Okay, I couldn't pass this up. Looks like we of America can't hog all the heroes (okay, from my perspective, it was largely us and the Aussies, who I am rapidly considering the most steadfast people I have ever heard of -- I'd rather an Aussie than anyone else at my back in a knock-down drag out in any arena the way they're going). The Brit's RAF is out to prove they're still a shining force in this world of increasing shadow.
The reason I couldn't let this go by is two fold -- one, I am a lover of heroic tales. I can spend hours reading about how medal winners earned those honors. And two, the AH-64 Apache is my favorite helicopter of all time, dating back to a childhood of playing LHX, an old helicopter flightsim (the LHX, for Light Helicopter eXperimental, would later be christened the "Commanche"). As anyone passingly familiar with the Apache can tell you, it's a fearsome unit on the battle field, but it isn't exactly good at troop transport. It has a pilot, a wizard (sort of co-pilot), and lots of weapons -- no room for passengers of any kind. So when the RAF Marines hears they've got a fallen Marine in Taliban country, they're pretty much out of time and fuel, they can't do a proper rescue. So they act like the Marines they are and make due. They strap themselves to the outside of a couple of their Apaches and head out to pick this guy up. They are literally tied to the wingstubs of an attack helicopter out on a rescue mission. They hit the ground running, knowing they have a couple minutes to find their comrade before the Taliban catch wind and come out with guns blazing. And they're right. About three minutes after touchdown, the Taliban show up, and the third Apache, which flying around to provide cover, opens up. A 30mm chain gun on a swivel mount can make for a very frightening antipersonnel weapon, I'm sure. The RAF Marines find their fallen buddy, and strap him securely on one Apache, but the Taliban are coming out in full force now, and they have to dust-off immediately. So they skip tying themselves on, and just grab hold and take off. They hold on to the sides of these attack helicopters the whole way back to base. At touch down, there were two minutes of fuel left in the Apache carrying the man.

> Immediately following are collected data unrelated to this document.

We ran r²SCAN+rVV10 on the etch step (*O)3SiF + CH3F(g) → (*O)2SiF2 + *OCH3 (CH3F breaking the Si-O back bond) on (101) face of low cristobalite (SiO2) bearing 4.9 F atoms per nm² (1.63 nm² cell) and found that its Si-F distance at the transition state (a bond that the reaction forms) is 1.75 Å, its O-C distance at the transition state (a bond that the reaction forms) is 2.17 Å, its F-C distance at the transition state (a bond that the reaction breaks) is 2.07 Å, its Si-O distance at the transition state (a bond that the reaction breaks) is 1.71 Å and its lower bound on the transition state's imaginary frequency is 499 cm-1.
Calculated properties

Crystal	Symmetry	Theory	Remark	Result	measured
rhombohedral Al10 Fe4 Ni5	R$\bar{3}$m, #166	r2SCAN	-	maximum magnetic moment on an individual atom 0.94 μ_B; magnetization 0.00 T; absolute value of the spin polarization at E$_{F}$ 0.00 %; lowest energy among non-FM spin configurations, referenced to FM -144 meV per magnetic atom	-
rhombohedral Ag1 Cr1 Se2	R3m, #160	r²SCAN+rVV10	-	maximum magnetic moment on an individual atom 2.91 μ_B; magnetization 0.00 T; lowest energy among non-FM spin configurations, referenced to FM -2 meV per magnetic atom	ordered moment = 2.7 μB (for Cr, neutron diffraction), saturation moment per atom = 0.7 μB (hexagonal delafossite-type, polar R3m, single crystal, in a saturating field, pulsed-field magnetization)
triclinic Ba4 Mn3 O28 P8 Ti1	P1, #1	r²SCAN+U	the magnetic order is undecided	maximum magnetic moment on an individual atom 4.21 μ_B; magnetization 0.14 T; lowest energy among non-FM spin configurations, referenced to FM -5 meV per magnetic atom	-
orthorhombic Ba4 F2 Fe3 Ga1 La2 O12	Pmma, #51	r²SCAN+U	the magnetic order is undecided	maximum magnetic moment on an individual atom 3.93 μ_B; magnetization 0.00 T; lowest energy among non-FM spin configurations, referenced to FM -181 meV per magnetic atom	-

Sadly, the wounds of the fallen Marine were mortal, and he passed away. But he passed away in the hands of friends; the RAF refused to let him be captured or die alone. This is the mark of heroes. They volunteer to do the craziest things imaginable, because those things are what are right and good. And they don't think they did anything special after everything's said and done. This is one of the most amazing things I've heard about in recent days. The RAF Marines have more than proven themselves in my book, with just this alone. (Hey, I never get to hear about anything they do, since Afghanistan is virtually forgotten by the media, so I know I've missed out on a lot of British heroism. This sort of thing probably isn't so unusual.)